Film Studies Colloquium Series Presents: “Storytelling, The Supernatural and Québec Cinema” by Kester Dyer

As the second speaker of the Film Studies Colloquium series, PhD candidate Kester Dyer will present a talk titled “Storytelling, The Supernatural and Québec Cinema” on Friday, February 20th at 4pm in room FB 411.

“As Germain Lacasse has demonstrated, Québec cinema across all periods of its history can be described in terms of its orality, from the figure of the bonimenteur, early cinema’s lecturer, up to the present day. Lacasse’s findings suggest possible continuities with Québec’s oral storytelling tradition, but whereas supernatural elements dominate Québécois oral storytelling, commentators have often noted the subordination of these features in Québec national cinema, emphasizing instead its essentially documentary and realist character. In addition, Lacasse understands orality, and the bonimenteur figure in particular, as counter-hegemonic. Building on these ideas, my own enquiry seeks to question assumptions about the marginalization of the supernatural and to hypothesize its imbrication within Québec cinema’s oral structure, which thus becomes endowed with qualities that ultimately convey important information about Québec’s colonial and intercultural anxieties, and underscore ethical demands on the future. In this presentation, I will look alternately at local and global approaches to non-realist storytelling in Québec cinema.
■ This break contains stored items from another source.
Estimates, from a fitted model

# ML-estimated Debye temperature Θ_D [kelvin]; ML-estimated average volume per atom [Å³]; ML-estimated bulk modulus [GPa]; ML-estimated total thermal conductivity [W/(m K)]; ML-estimated energy of formation [eV/atom]
ZrGa2Co2Ge3 380 15.1 130 14 -0.44
Yb2RhIn8 199 23 64 34 -0.46
YP2Fe3 (P6/mmm) 500 13.7 154 7.5 -0.81
TlCuHTeO5 275 13.2 56 1.9 -1.03
Rb(NiTe)2 (I4/mmm) 153 25 31.5 5.3 -0.49
Al19Cr19Co19Cu9Pt34 322 13.6 203 12 -0.47
LaFePO0.88F0.12 (P4/nmm) 358 16.8 98 3.4 -2.14
PrPd2Pb 171 21 87 10 -0.76
Eu2Sn 179 35 31.0 1.2 -0.77
YbSiSn 258 22 68 21 -0.57
EuAgPd 188 22 67 30 -0.54
V7Y3 230 18.9 88 6.5 0.04
CeGa4Co 319 17.7 96 11 -0.52
MgCr6Ge6 455 14.3 115 2.7 -0.13
W2Ni 376 14.1 299 25 -0.01
LaBSSeO 215 22 37.7 1.9 -2.17
Ba5Ga4Sb5 191 34 35.6 1.2 -0.85
Ag3As4Sr3Tm 240 24 60 1.2 -0.93
La2DyP2Pt6 231 19.1 146 12 -1.19
YP3Zn 389 19.7 77 3.1 -0.87
Ce0.53Ho0.47 142 33 28.9 10 -0.05
SrP6 293 22 32.6 2.8 -0.43
Cu2SiO4 479 10.6 96 5.4 -1.79
AlAs2Na3 (Ibam) 266 24 29.1 1.7 -0.63
HfCd3 228 21 84 46 -0.09
potassium magnesium chloride 293 24 29.3 1.8 -2.29
Rb0.97K0.03 57.3 89 2.51 46 -0.01
RbBiTeO 147 29 29.6 0.78 -1.02
V0.74Ru1.26 414 13.6 263 17 -0.17
LaCu2In2 (I4/mmm) 234 21 74 27 -0.36
NbPt2Pb 135 17.7 167 9 -0.39
Rh13Ni5 470 13.1 244 90 0.00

Machine-learning estimates for real and hypothetical materials:

## ZnF2 [P3121]
ML-DFT-r2SCAN results
optical refractive index: 1.484

## Mn6Ga15Ni2Pt [I4/mmm]
ML-DFT-r2SCAN results
g(E_F): 0.356 per eV per atom

## MnCl2 [P-3m1]
ML-r2SCAN+U+rVV10 shifted to the HSE06 gap results
real refractive index (589 nm): 1.86

## GaMnBiO6 [P4_2nm]
ML-r2SCAN+U results
hole density-of-states effective mass: 3.26 m_e

## Sr9In9Co6PtRh2 [P-62m]
ML-DFT-r2SCAN results
C12: 35 GPa

## YZr5ScNb5N8 [R3m]
ML-DFT-r2SCAN results
magnetic moment per atom: 0.000 μ_B/atom

## Sc3TiP4 [Cmmm]
ML-DFT-r2SCAN results
solar absorptance of an opaque sample: 56.4 %

## CuMoAsO6 [P-31c]
ML-DFT-r2SCAN results
bandgap calculated with spin–orbit coupling (SOC): 0.03 eV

## ZnBaClF<sub>3</sub> (Cmc2<sub>1</sub>), (100)-oriented surface, from the bulk band edges
ML-HSE06 results
IP: 7.39 eV

## ZrAl<sub>2</sub>O<sub>5</sub> (Cmc2<sub>1</sub>), (100)-oriented surface, from the bulk band edges
ML-r2SCAN results
IP: 6.75 eV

Starting with tales adapted for the cinema by Luc Picard from the oeuvre of popular Québécois conteur Fred Pellerin, I will attempt to ascertain how different cinematic treatments of the supernatural either establish its co-presence in the everyday or delimit the boundaries of its influence. I will then counterpoint the local specificity emphasized in Pellerin’s work with two examples of films that merge the functions of the fantastic and of the storyteller in a global context: François Girard’s The Red Violin (1998) and Denis Villeneuve’s Maelström (2000).”